▶ _Task item_
Where the string "along" occurs in a line of the entries below, copy that line.

▶ _Dataset records_
-------------------------

## Sr2ZrHfO6 (space group I4/m)
GGA-PBEsol results
lattice constant a: 5.726 Å
lattice constant c: 8.297 Å
density: 6.605 g/cm³
mean distance to the nearest neighbour: 2.175 Å
shortest distance from O to its first shell of neighbours: 2.068 Å
longest distance from O to its first shell of neighbours: 2.086 Å

## In8 N7 Sb1 (space group Cm)
GGA-PBE results
remark: doubtful: the k-mesh, or the interpolation on it, may be too coarse
volume: 18.0 Å³/atom

## Cd1 O6 V2 (space group Fm-3m), at 20 GPa
r²SCAN+rVV10 results
computed smallest direct gap: 0.289 eV

## Mo3 Pt1 Te8 (space group Pmm2), (010) biaxial strain, ε_∥ = +1.5%, ε_⊥ = 0
rVV10 results
density of states within about 0.4 eV of the Fermi level: 0.424 states/eV per atom
energy relative to the unstrained cell: 4.385 meV/atom
mean in-plane stress, positive in tension: 1.699 GPa

## GaBPAs (space group R3m)
PET-MAD-S 1.6 (machine-learned potential) results
elastic constant C44: 67.46 GPa
Poisson's ratio (Hill average): 0.211
Vickers hardness (empirical estimate): 10.65 GPa
longitudinal speed of sound in a polycrystal: 6.467 km/s
transverse speed of sound in a polycrystal: 3.915 km/s
elastic Debye temperature: 502.8 K

## Cu2NiSn (space group F-43m)
r²SCAN results
density of states within about 0.2 eV of the Fermi level: 0.358 states/eV per atom
mean Fermi velocity: 9.015 10⁵ m/s

## Cu5 Mo1 (space group R-3c), +3% equibiaxial strain in (0001)
r²SCAN+rVV10 results
volume: 12.6 Å³/atom

## C1 Hg1 O1 Sn1 (space group R3m), +5.4% shear deformation between [1-100] and [0001]
WC results
remark: without LO-TO splitting
highest zone-center phonon: 614 cm-1

## Hf3 O8 Zr1 (space group Pmm2)
GGA-PBEsol results
computed smallest direct gap: 4.604 eV

## Al2 Co1 Pt1 (space group P4/mmm)
GGA-PBE results
density: 9.662 g/cm³
mean distance to the nearest neighbour: 2.547 Å
lattice constant a: 2.999 Å
lattice constant c: 5.885 Å
mean distance from the Pt site to its 8 nearest neighbours: 2.655 Å

## BaNi2P2 (space group I4/mmm), +1% biaxial strain in the (001) plane
GGA-PBEsol results
volume: 17.9 Å³/atom

## As1 B4 N1 P2 (space group Amm2), at 12 GPa
AM05 results
computed band gap: 0.00 eV

## CaFeOS (space group Cmc21), -0.5% biaxial strain in the (001) plane
vdW-DF-cx results
magnetic moment: 0.00 μB/atom

## C2 Hf1 Nb1 (space group P4/mmm)
GGA-PBE results
formation energy: -0.80 eV/atom

## In1 O6 Sr2 Ta1 (space group C2/m), +3% equibiaxial strain in (100)
HSE06@PBE results
computed smallest direct gap: 5.277 eV
lab value: unstrained In1 O6 Sr2 Ta1 (P21/c): band gap = 3.84 eV (powder, diffuse reflectance)

## LiBiV2O7 (space group C2), +1.6% uniaxial strain along [001], other dimensions held
GGA-PBEsol results
hole mass (harmonic mean over directions): 1.351 m_e
energy relative to the unstrained cell: 0.777 meV/atom
uniaxial stress, positive in tension: 1.548 GPa

## Pt2 S2 Se4 Ti1, 2D sheet, uniaxially strained by +2% along a shortest lattice vector
GGA-PBEsol results
hole mass (harmonic mean over directions): 0.414 m_e
energy relative to the unstrained cell: 3.056 meV/atom
uniaxial stress, positive in tension: 1.416 N/m

## O2 Pb1 Se1 Ti1 (space group P4mm)
SevenNet-l3i5 (machine-learned potential) results
lowest optical phonon at the zone centre (negative if imaginary): 23.26 cm⁻¹

## As2 Ga3 P1 (space group I-4m2), in the unit cell of Al3PAs2
GGA-PBEsol results
hole mass (harmonic mean over directions): 0.110 m_e

## Zn3GaAlO6 (space group R3m)
GGA-PBEsol results
electron effective mass: 0.22 m_e

## NiAl7 (space group Cmmm), -3% uniaxial strain along [100]
EAM (force field) results
energy relative to the unstrained cell: 3.436 meV/atom
uniaxial stress, positive in tension: -1.993 GPa

## Ba1 F6 Ge1 (space group R-3m), +0.8% equibiaxial strain in (0001)
MACE-MPA-0 (machine-learned potential) results
remark: without LO-TO splitting
highest zone-center phonon: 579 cm-1

## Al1 Ga2 N2 P1 (space group P3m1), +1.5% equibiaxial strain in (0001)
optB88-vdW results
density of states within about 0.4 eV of the Fermi level: 0.061 states/eV per atom

## Ag1 In2 Li1 S4 (space group I-4)
HSE06@PBE results
computed smallest direct gap: 2.328 eV

## Sr2HfTiO6 (space group I4/m), -1.5% biaxial strain in the (001) plane
GGA-PBE results
remark: doubtful
electron effective mass: 0.83 m_e

## Cu2 Ga1 Zn1 (space group P4/mmm)
GGA-PBE results
density of states within about 0.2 eV of the Fermi level: 0.254 states/eV per atom
mean Fermi velocity: 11.46 10⁵ m/s
shear modulus (Hill average): 26.45 GPa
Young's modulus (Hill average): 73.36 GPa
elastic constant C11: 164.4 GPa
elastic constant C12: 54.74 GPa

## Cd1 Cs4 F12 Ni3 (space group R-3m), +2.4% equibiaxial strain in (0001)
r²SCAN results
remark: doubtful
electron effective mass: 6.61 m_e

## Mn1 O6 Sr2 Ti1 (space group Fm-3m)
GGA-PBEsol results
remark: not the ground state
shear modulus (Hill average): 118.7 GPa
Young's modulus (Hill average): 294.4 GPa
elastic constant C11: 347.4 GPa
elastic constant C12: 110.0 GPa
elastic constant C44: 118.6 GPa
largest spin moment on one atom: 2.578 μB

## Fe2 Na1 O3 (space group P-3m1), under uniaxial strain of +1.5% in the [1-100] direction
r²SCAN results
remark: not the ground state; doubtful
density of states within about 0.2 eV of the Fermi level: 0.331 states/eV per atom
spin polarisation near the Fermi level: -100 %

## Hf1 O4 Zr1 (space group Pc), at 8 GPa
r²SCAN results
longest distance from O to its first shell of neighbours: 2.211 Å
change in volume: -4.705 %

## Pt10GaAlP2 (space group Pmmm)
SevenNet-0 (machine-learned potential) results
volume: 15.4 Å³/atom

## K2 Nb1 O6 Ta1 (space group Fm-3m)
LAK results
volume: 13.0 Å³/atom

-------------------------

▶ _Solution for this task_
## LiBiV2O7 (space group C2), +1.6% uniaxial strain along [001], other dimensions held
## Pt2 S2 Se4 Ti1, 2D sheet, uniaxially strained by +2% along a shortest lattice vector
## NiAl7 (space group Cmmm), -3% uniaxial strain along [100]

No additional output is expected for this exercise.